Gaff Rig Take II

reef1The winds at the Pennsylvania lake where I sail are always unpredictable just by the nature of the high mountains that surround it, but when you add storm fronts moving through, it becomes that much more uncertain. Saturday was no exception. We had storms coming in from the west but I had a job to do, and that was to get this sail rig tuned in. Saturday we had gusts probably from 25 to 30 mph so I reefed the sail. You can see in the first picture that I have about one third of the sail tied fast to the boom. If I’d have gone full sail that day, I’d have been knocked down several times for sure. Even with the sail reefed, there were times I reached 8 to 10 mph. I had re-laced the top of the sail to the upper boom and was able to get that dreaded wrinkle out from the week before. She sailed beautifully and I honestly couldn’t have been more pleased. She sailed fine on a reach, a broad reach and windward as well. I am very happy with my new homemade gaff rig.

full-frontSunday came and the wind died down a bit. I was able to raise full sail. The winds died down from the day before to about 8 to 10 knots I’d say, but they weren’t steady. A puff here, a blow there. It was nice though, because I’m still learning how to raise and adjust this thing. I had a lot of fun and learned a lot about sailing this new rig while I had the wind, but it only lasted about 2 hours and then it died. It didn’t really break my heart though, because I had one more test to prove. I had to see if I could fit under the bridge. After all, that’s what started this whole project.
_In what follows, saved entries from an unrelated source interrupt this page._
DFT-LDA predicts that V2TaGe2 in P4/mbm (+2% [100] uniaxial strain) has a volume of 14.2 Å³ per atom.
r2SCAN meta-GGA predicts that Cr3HfC2N2 in C2/m has a volume of 9.3 Å³ per atom.
r2SCAN meta-GGA gives Pb2STe in R3m ((0001) biaxial strain, ε = +1%) a volume of 30.8 Å³ per atom.
GFN1-xTB (tight binding) predicts that AlGa3NP3 in R3m has a volume of 20.0 Å³ per atom.
MACE-MPA-0 (machine-learned potential) predicts that Ni9PdSn2 in P4/mmm has a volume of 12.7 Å³ per atom.
optB88-vdW predicts that PtSeO4 in Cmcm (at 7.5 GPa) has a volume of 11.4 Å³ per atom.
rev-vdW-DF2 predicts that Te2PtS6 in C2/m (+1.5% uniaxial strain along [010]) has a volume of 23.4 Å³ per atom.
DFT (PBEsol) gives Al3Ga3InAs7 in R3m ((0001) biaxial strain, ε = -1.5%) a volume of 23.0 Å³ per atom.
EAM (force field) gives Al2Cu3Co3 in Amm2 ((001) biaxial strain, ε = -0.75%) a volume of 12.6 Å³ per atom.
DFT (PBEsol) predicts that Nb2Ta2Ti2C3 in C2/m (+0.75% [100] uniaxial strain) has a volume of 13.4 Å³ per atom.
optPBE-vdW gives N in R-3c (at 2 GPa) (remark: doubtful: the pseudopotential, basis or grid may have caused an error) a volume of 16.4 Å³ per atom.
rVV10 predicts that C6I2N4S2 in P21/c (at 6 GPa) has a volume of 14.3 Å³ per atom.
r2SCAN meta-GGA gives Ga6N2P3As in Cm a volume of 17.3 Å³ per atom.
HISS predicts that lutetium monotelluride (LuTe) in P-6m2 has a volume of 27.8 Å³ per atom. As measured, LuTe (Fm-3m) has a volume of 26.48 Å³/atom (diffraction).
r2SCAN+D3(BJ) gives C52H46S4 in P-1 a volume of 10.3 Å³ per atom.
PET-OMat-S (machine-learned potential) predicts that AlIrU in P-62m has a volume of 18.8 Å³ per atom.
PET-OMat-S (machine-learned potential) predicts that GaAuCu2Se4 in I-42m ((100) biaxial strain, ε = -2%) has a volume of 22.7 Å³ per atom.
DFT-LDA predicts that hcp aluminum in P63/mmc has a volume of 15.8 Å³ per atom. Experiment gives Al (Fm-3m) a volume of 16.41 Å³/atom (diffraction).
r2SCAN meta-GGA predicts that Al2SiSe in R-3m has a volume of 18.4 Å³ per atom.
DFT (PBEsol) predicts that Ga2In5PSb6 in R3m ((0001) biaxial strain, ε = +2%) has a volume of 32.4 Å³ per atom.
r2SCAN meta-GGA gives Al4Ir6Rh3Ag3 in Cm (at 4 GPa) a volume of 14.3 Å³ per atom.
r2SCAN meta-GGA gives 8H-SiC in P63mc (-1.6% biaxial strain in the (11-20) plane) a volume of 10.1 Å³ per atom. As measured, unstrained SiC (8-layer polytype, P63mc) has a volume of 10.34 Å³/atom (diffraction).
PET-OMat-S (machine-learned potential) predicts that Fe2BaSe4 in I4/m (remark: not the ground state) has a volume of 25.1 Å³ per atom.
SevenNet-0 (machine-learned potential) gives PbAgY in P63/mmc (remark: doubtful: it relaxed to a cell whose proportions differ from the given one's by over 8%) a volume of 24.5 Å³ per atom.
r2SCAN-L predicts that Ga4Ca2Sr in Immm has a volume of 25.7 Å³ per atom.
DFT (PBEsol) gives Hg3BeS4 in I-42m a volume of 22.0 Å³ per atom.
rVV10 gives C4H10N2O4 in P212121 ((001) biaxial strain, ε = -1.5%) a volume of 7.8 Å³ per atom. Measurements on unstrained C4H10N2O4 (P212121) find a volume of 8.11 Å³/atom (diffraction).
DFT (PBEsol) predicts that BiBa2SbO6 in Cm has a volume of 15.7 Å³ per atom. When BiBa2SbO6 (R-3) is measured, the volume is 15.66 Å³/atom (diffraction).
rev-vdW-DF2 predicts that TaPCl in Cm (+2% biaxial strain in the (001) plane) has a volume of 19.3 Å³ per atom.
DFT (PBEsol) predicts that HgPd2Sc3 in P4/mmm has a volume of 18.6 Å³ per atom.
DFT (PBEsol) gives CuPt-ordered In2AsSb in R3m a volume of 31.4 Å³ per atom.
r2SCAN meta-GGA predicts that Ga2In3P2Sb3 in R3m has a volume of 28.9 Å³ per atom.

I lowered the sail and tied it off. One pull fires up the mighty Johnson 4. At 3/4 throttle she purrs about 4mph. Good enough. I made it down to the bridges and under the first one easily with about four feet of clearance. Fifty feet away is the railroad bridge. As I got closer, I started to worry. It was looking like it was going to be a tight fit. I got within a few feet and kicked the boat sideways and went parallel with the bridge and looking up, could see that I was probably going to clear it but it would be close. I swung the rudder and under I went. I have about a foot of clearance. Much closer than I thought I’d be but it’s in a no wake zone so there’s rarely any waves there. It’ll work just fine. I turned her around and back under the bridges I went, proudly back to the dock.

She passed all of the tests. Now, it’s all up to me to learn and tune this new rig. Sailing is going to be great this year.